Three magistrates have been working for about two years to create a system of pay grades, classifications and step increases similar to the City of Winchester’s, to eliminate arbitrary raises.
After a lengthy discussion Wednesday morning during the Clark County Fiscal Court meeting, the three magistrates said they don’t want to meet any more. They did not, though, vote on a proposal to present to the Fiscal Court. The court had previously approved the step plan for annual and longevity raises, but has not classified the county’s jobs nor set starting salaries for those positions.
“We need to do it right,” Magistrate Pam Blackburn said. “We’ve already done it backwards.”
Magistrate Sheila McCord, who chaired the committee with magistrates Daniel Konstantopoulos and Joe Graham, said they could not agree on a plan to present to the Fiscal Court.
“I don’t agree with it because some employees are on food stamps,” McCord said during the meeting. “I think we have a good starting point but I didn’t agree.”
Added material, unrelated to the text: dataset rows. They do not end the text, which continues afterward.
Task: estimate the ML-r²SCAN result for Sr3Ca3GaO8 in Fm-3m, No. 225.
Answer: vibrational free energy (298 K) 15 meV/atom

Q: What does ML-r2SCAN+rVV10 give for AsP in Cmmm?
A: The vibrational free energy (298 K) is -5 meV/atom.

Q: What does ML-r²SCAN give for Pb2Cu2CoO2S2 in I4/mmm, No. 139?
A: The vibrational free energy (298 K) is -26 meV/atom.

Task: estimate the ML-r²SCAN result for NiMnF8 in P-421m, No. 113.
Answer: vibrational free energy (298 K) 32 meV/atom

Task: estimate the ML-r2SCAN+rVV10 result for (H3O)MnCl3 in Pnma.
Answer: vibrational free energy (298 K) 98 meV/atom

Q: What does ML-r²SCAN give for SnRuO2F4 in Cm?
A: The vibrational free energy (298 K) is 32 meV/atom.

Task: estimate the ML-r²SCAN result for Nd3ScO7 in Amm2, No. 38.
Answer: vibrational free energy (298 K) 26 meV/atom

Task: estimate the ML-r²SCAN result for Ba3MoO6 in P21/c, No. 14.
Answer: vibrational free energy (298 K) 5 meV/atom

Task: estimate the ML-r²SCAN result for ZnScCrS4 in Imma, No. 74.
Answer: vibrational free energy (298 K) 6 meV/atom

Q: What does ML-r²SCAN give for AgB3O5 in Pna21, No. 33?
A: The vibrational free energy (298 K) is 98 meV/atom.

Q: What does ML-r2SCAN+U give for LuAlTeO6 in P-31c, No. 163?
A: The vibrational free energy (298 K) is 56 meV/atom.

Task: estimate the ML-r2SCAN+U result for TeMoO5 in Pcca.
Answer: vibrational free energy (298 K) 39 meV/atom

Task: estimate the ML-r2SCAN+rVV10 result for YbZr6Ag3Se13 in Fd-3m, No. 227.
Answer: vibrational free energy (298 K) -42 meV/atom

Task: estimate the ML-r²SCAN result for silver zirconium phosphate in R-3c, No. 167.
Answer: vibrational free energy (298 K) 57 meV/atom

Q: What does ML-r2SCAN+rVV10 give for rubidium tetrachloroaurate in C2/c, No. 15?
A: The vibrational free energy (298 K) is -45 meV/atom.

Q: What does ML-r²SCAN give for Na3LiTe8Au4O32 in P1?
A: The vibrational free energy (298 K) is 42 meV/atom.

Task: estimate the ML-r²SCAN result for CaZn2As2 in P-3m1, No. 164.
Answer: vibrational free energy (298 K) -29 meV/atom

Task: estimate the ML-r2SCAN+rVV10 result for PdB2O3Br2 in P31m, No. 157.
Answer: vibrational free energy (298 K) 59 meV/atom

Q: What does ML-r2SCAN+rVV10 give for AuP in P-62m, No. 189?
A: The vibrational free energy (298 K) is -23 meV/atom.

Q: What does ML-r²SCAN give for Ra7Nb(BO3)6 in R-3?
A: The vibrational free energy (298 K) is 42 meV/atom.

Q: What does ML-r2SCAN+rVV10 give for ZnGa7Se9 in P1, No. 1?
A: The vibrational free energy (298 K) is -32 meV/atom.

Task: estimate the ML-r2SCAN+U result for LaTi3Zn4O12 in Im-3, No. 204.
Answer: vibrational free energy (298 K) 31 meV/atom

Q: What does ML-r²SCAN give for Na2LiGa3Si3 in Cm, No. 8?
A: The vibrational free energy (298 K) is -8 meV/atom.

Task: estimate the ML-r2SCAN+rVV10 result for SrNi in P63/mmc.
Answer: vibrational free energy (298 K) -44 meV/atom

“We had an impasse there,” Graham said. “Whether it’s a formal vote or not, we had an agreement.”
Items generated by a committee can not be presented to the full court without a vote by the members. The situation, though, was discussed publicly following a closed session during Wednesday’s meeting.
Konstantopoulos generated a document to show the financial impact, which was given to the magistrates, but he said it was not a proposal.
During the May 24 meeting, the committee recommended suspending the annual 1 percent raise until the pay grades, or salary schedules, and classifications could be established. No action was taken on that Wednesday, so the increase will likely take effect as scheduled.
Clark County Judge-Executive Henry Branham said the grades and classifications would establish starting salaries for jobs within county government. Once those are set, the steps could be calculated easily, he said.
There were also questions during the meeting about some employees projected to receive a $4,000 raise while others got less than 1 percent.
“We’ve been in limbo on this for a year,” Blackburn said. “I’m to the point of not even doing it. You all have worn me out on this.”
Branham said he’d like to see the grades determined by the job, rather than the person presently in that position. The grades would be an opportunity to bring salaries in line to be more competitive with other entities, as recruiting and retaining employees has been a struggle for the county, he said.
“I think the grade should be our starting salary,” McCord said.
“It’s like what the city went through with paramedics…,” Branham said. “We got left behind on compensation of the position. I think we’re compensating people but we need to look at compensating positions.”
Clark County Animal Shelter Director Adreanna Wills said the county department heads have already budgeted and planned for the pay plan to be implemented.
“We just need you to approve the classification into the appropriate grade,” Wills said. “We have gone the next step.”
Branham said a first reading of an ordinance creating the pay grades and classifications could be presented at the June 28 meeting, with a second reading after the new fiscal year begins July 1, though he suggested the court take its time to avoid more mistakes.